Rafaella Apparel Group Inc. had to contend with reduced orders and provide markdown assistance to customers in its fourth quarter, but inventory control and reduced year-over-year charges swung the firm into the black.

This story first appeared in the October 20, 2009 issue of WWD. Subscribe Today.

For the three months ended June 30, the New York-based vendor’s net income totaled $131,000 compared with a net loss of $26.2 million a year ago. Sales in the quarter fell 42.7 percent to $23.8 million from $41.6 million in the 2008 period.

On a conference call, chief executive officer Christa Michalaros said in both the year and quarter, the firm’s department store customers reduced orders to keep inventories down. She added Rafaella had put a premium on keeping its own inventories in line.

For the fiscal year, the women’s sportswear maker reduced inventoried goods by 62.9 percent to $12.3 million from $33.2 million in 2008 primarily by making use of off-price sellers, Michalaros said.

Rafaela’s selling, general and administrative expenses included a goodwill writedown of $2.4 million in the quarter related to the decreased performance of its namesake brand. The year-ago period included a similar charge of $34.5 million. Barring those writedowns, the company reduced SG&A in the quarter by 31 percent to $6 million from $8.8 million.

Looking ahead to the current year, the ceo said fall and holiday bookings are down about 20 percent, but that heavy promotional activity is down as well.
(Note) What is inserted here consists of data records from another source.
Computed values

Task: estimate the PBEsol + Boltzmann transport with a constant mean free path result for B2 ruthenium aluminide (r2SCAN-optimized geometry) (remark: the same calculation in r2SCAN missed its lab check).
Answer: ordinary R$_H$ at 295 K (low-field limit, negative if electron-like) 1.39 ×10⁻¹⁰ m³/C

Q: What does LAK + Boltzmann transport with a constant relaxation time give for CaCd$_2$ in Imma, No. 74 (r2SCAN-relaxed structure, a < b < c) (remark: the same calculation in r2SCAN missed its lab check on Hall coefficients for a constant mean free path; a component's sign depends on the scattering that is assumed)?
A: The ordinary R$_H$ (B ∥ a, B → 0, 295 K) is -0.118 ×10⁻¹⁰ m³/C, the normal Hall coefficient at 295 K (low field along b, negative for n-type conduction) is 2.44 ×10⁻¹⁰ m³/C, the initial slope dρ_H/dB of the ordinary Hall resistivity at 295 K for B ∥ c (negative if electron-like) is 0.680 ×10⁻¹⁰ m³/C and the direction-averaged ordinary low-field Hall coefficient R$_H$ at 295 K (negative for electrons) is 1.00 ×10⁻¹⁰ m³/C.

Calculated properties

Crystal; Symmetry; Theory; Computed VBM–CBM gap [eV]
Hf3Mn2Si3; Cmcm, orthorhombic; r2SCAN meta-GGA; 0.00
BaC8; Fddd, orthorhombic; HSE06 hybrid DFT; 0.00
CaRhBi; Pnma, orthorhombic; r2SCAN meta-GGA; 0.00
Kurrol's salt (NaPO3); P21/c; HSE06 hybrid DFT; 7.28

“The retailers are selling more units this year versus last year at regular price….They’re turning the goods at a faster rate than they did a year ago,” Michalaros said. She added the company will aggressively pursue market share in the department store sector given Liz Claiborne’s recent exclusive deals with J.C. Penney Co. Inc. and QVC.

Cerberus Capital Management bought Rafaella in 2005 by issuing $172 million in public debt. The financing requires the privately held firm to file quarterly reports with the Securities and Exchange Commission.

For the fiscal year ended June 30, the group posted a net loss of $15.4 million versus a loss of $24.8 million in the year-ago period. Sales in the 12 months slid 16.9 percent to $148 million from $178 million in 2008.